Task item | In the court opinion on Sergeant Sanders, what was the name of the group to which White and Viser testified that they and appellant belonged?

UNITED STATES v. Sergeant Carl R. SANDERS, FR37866-8735 United States Air Force.
    ACM 29430.
    U.S. Air Force Court of Military Review.
    Sentence Adjudged 7 May 1991.
    Decided 8 April 1992.
    
      Appellate Counsel for the Appellant: Lieutenant Colonel Francis T. Lacey (argued), Colonel Jeffrey R. Owens, Major Marilyn A. Gordon, Major Alice M. Kottmyer, and Captain Ursula P. Moul.
    Appellate Counsel for the United States: Captain David C. Wesley (argued), Lieutenant Colonel Brenda J. Hollis, and Major Jeffrey C. Lindquist.
    Before LEONARD, RIVES, and JAMES, Appellate Military Judges.
   OPINION OF THE COURT

LEONARD, Senior Judge:

A general court-martial composed of officer members convicted appellant of wrongfully using cocaine on divers occasions and sentenced him to a bad-conduct discharge, confinement for 6 months, forfeiture of $100 per month for 6 months, and reduction to E-l. Appellant alleges the government failed to produce sufficient evidence to support his conviction and the military judge erred by failing to give a requested accomplice instruction and by admitting two prosecution exhibits. We agree with the latter two allegations and we reverse appellant’s conviction.

Facts

The sole evidence of appellant’s alleged cocaine use came from the testimony of Airman White and Airman Viser. Prior to appellant’s trial, both airmen had been convicted by courts-martial of divers uses of marijuana, hashish, and cocaine. White and Viser testified that they and appellant belonged to a group called the “Dirty Crew” and that they used cocaine with appellant in Germany near Bitburg Air Base and on trips to Holland. With the exception of the testimony of Viser about two uses in Holland, one during September 1989 and the other during January 1990, both airmen were uncertain about the frequency and dates of appellant’s use of cocaine and who supplied the cocaine. White could not remember the year or month that any use occurred. When confronted with the stipulation of fact from his trial, Viser changed his testimony about the dates of the two uses of cocaine he purportedly witnessed. Both airmen testified the uses occurred as the “Dirty Crew” partied at a house in Germany or at the house of a Dutch national they visited in Holland. Usually some member of the group brought cocaine and shared it with the other group members wishing to use it. Both Viser and White testified that not everyone in the “Dirty Crew” used cocaine or other illegal drugs.

In addition to the testimony of White and Viser, the government introduced, over defense objection, two items of physical evidence. Agents of the Air Force Office of Special Investigations (OSI) seized a brass scales and a bottle of Gold Seal Root during a consent search of appellant’s on-base room on 2 April 1990. An OSI agent who participated in the search testified that the agents seized both items as drug paraphernalia. The stipulated testimony of Airman First Class McLaurin and another person in appellant’s unit revealed that the seized scales belonged to McLaurin who had left it with appellant in March 1990 to hold for him. McLaurin’s stipulated testimony related that the OSI seized the scales before McLaurin reclaimed them. The government did not rebut this evidence.

Supplied information |

{"compound": "orthorhombic Ir2S3", "space_group": "#60", "system": "arsenic incorporated on the sulfur sublattice, defect on 8d at 0.15, 0.11, 0.39, under the growth conditions where it forms most easily", "method": "r2SCAN with HSE06 band edges", "defect formation enthalpy with the Fermi energy at midgap [eV]": 1.09}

Response to the task | The "Dirty Crew"